SPARQL Best Practices

Writing efficient SPARQL queries for TopBraid requires both a good understanding of the data model and of how TopBraid will execute SPARQL queries. TopBraid bundles the Apache Jena SPARQL engine which does not optimize queries automatically. This means that the onus is on the query author to follow some best practices as outlined below.

How SPARQL queries are processed

The WHERE clause of a SPARQL query produces bindings of variables. In the following query, the variable ?continent will be bound to all instances of the class Continent.

SELECT ?continent
WHERE {
    ?continent a g:Continent .
}

The row in the WHERE clause above is called a Basic Graph Pattern, and those are matched against the triples found in the current query graph. In general, a query will be executed from top to bottom, so that the variable bindings from one row will be used as input to the next row.

Order of Basic Graph Patterns

The most important rule of writing efficient SPARQL queries is to eliminate combinations of variables as early as possible.
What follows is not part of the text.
Neural-network predictions for real and hypothetical materials (not first-principles results)

ML-HSE06 + SOC run on GaAs/Al₀.₆₈₇₅In₀.₃₁₂₅As heterojunction, coherently strained to (001)-oriented InP (remark: this method failed a lab check) finished: valence-band offset (GaAs minus In₀.₃₁₂₅Al₀.₆₈₇₅As) = 0.48 eV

The following (bad) query will return all continents together with their labels:

SELECT ?continent ?label
WHERE {
    ?continent skos:prefLabel ?label .
    ?continent a g:Continent .
}

When the above query is executed, the engine will first walk through all triples that have skos:prefLabel as predicate and only then combine those triple matches with the next row, which checks whether the bindings of ?continent are in fact instances of g:Continent.

This is very inefficient because there may be hundreds of thousands of triples with skos:prefLabel but only a handful of continents. The engine would do a lot of extra work that could be eliminated by reordering the clauses to the following (better) query:

SELECT ?continent ?label
WHERE {
    ?continent a g:Continent .
    ?continent skos:prefLabel ?label .
}

The difference is that here it will focus only on the (few) instances of g:Continent and only for those it will query the labels.

Joining Variables

If you want to join two usages of the same value, avoid using = but instead try to directly look up the triple. For example, the following query will deliver all instances of Country together with instances of Address that have the same country code.

SELECT ?country ?address
WHERE {
    ?country a g:Country .
    ?country g:isoCode2 ?countryCode .
    ?address a x:Address .
    ?address x:countryCode ?addressCode .
    FILTER (?countryCode = ?addressCode) .
}

The above is very inefficient, because it will loop through all possible values of ?countryCode and for each of them it will walk through all instances of Address, and for each of those it will query the ?addressCode. It will then compare ?countryCode and ?addressCode with the = operator. Imagine you have 200 countries and 1000 addresses, this means it would loop 200 x 1000 times.

A far more efficient variation would be this:

SELECT ?country ?address
WHERE {
    ?country a g:Country .
    ?country g:isoCode2 ?countryCode .
    ?address x:countryCode ?countryCode .
    ?address a x:Address .
}

This (better) variation would only loop over the 200 countries and then only on that subset of addresses that actually have matching country codes. It will do a direct value matching to query exactly the triples that have the given ?countryCode as their x:countryCode. And only then it will verify whether the ?address is actually also an instance of x:Address.

So always check if you can reuse a variable that already has a value before introducing a new variable.

FILTER Placement

TopBraid’s SPARQL engine will usually automatically move FILTER clauses to the end of its surrounding { … } block. For example, the following FILTER clause will be executed after all basic graph patterns have been processed:

SELECT ?continent ?label ?country
WHERE {
    ?continent a g:Continent .
    ?continent skos:prefLabel ?label .
    FILTER langMatches(lang(?label), 'en') .
    ?country skos:broader ?continent .
}

The “real” execution order of the query above will be as follows:

SELECT ?continent ?label ?country
WHERE {
    ?continent a g:Continent .
    ?continent skos:prefLabel ?label .
    ?country skos:broader ?continent .
    FILTER langMatches(lang(?label), 'en') .
}

As a result, the line that fetches the skos:broader matches will be executed even if the language of the label is not English. In practice this means that the engine would do a lot of unnecessary work with triples that will later be filtered out anyway.

To avoid this, you can introduce extra {…} blocks to make sure that the FILTER is executed earlier:

SELECT ?continent ?label ?country
WHERE {
    {
        ?continent a g:Continent .
        ?continent skos:prefLabel ?label .
        FILTER langMatches(lang(?label), 'en') .
    }
    ?country skos:broader ?continent .
}

Hint

It is important to understand that SPARQL is executed “from the inside out”. This means that the engine will first execute the inner {…} blocks.

How to Identify Slow SPARQL Queries

The Usage Statistics Admin Page will record any SPARQL query that took longer than the a configured value. If you are an administrator or power user, you may want to occasionally take a look at that page and inform users about best practices.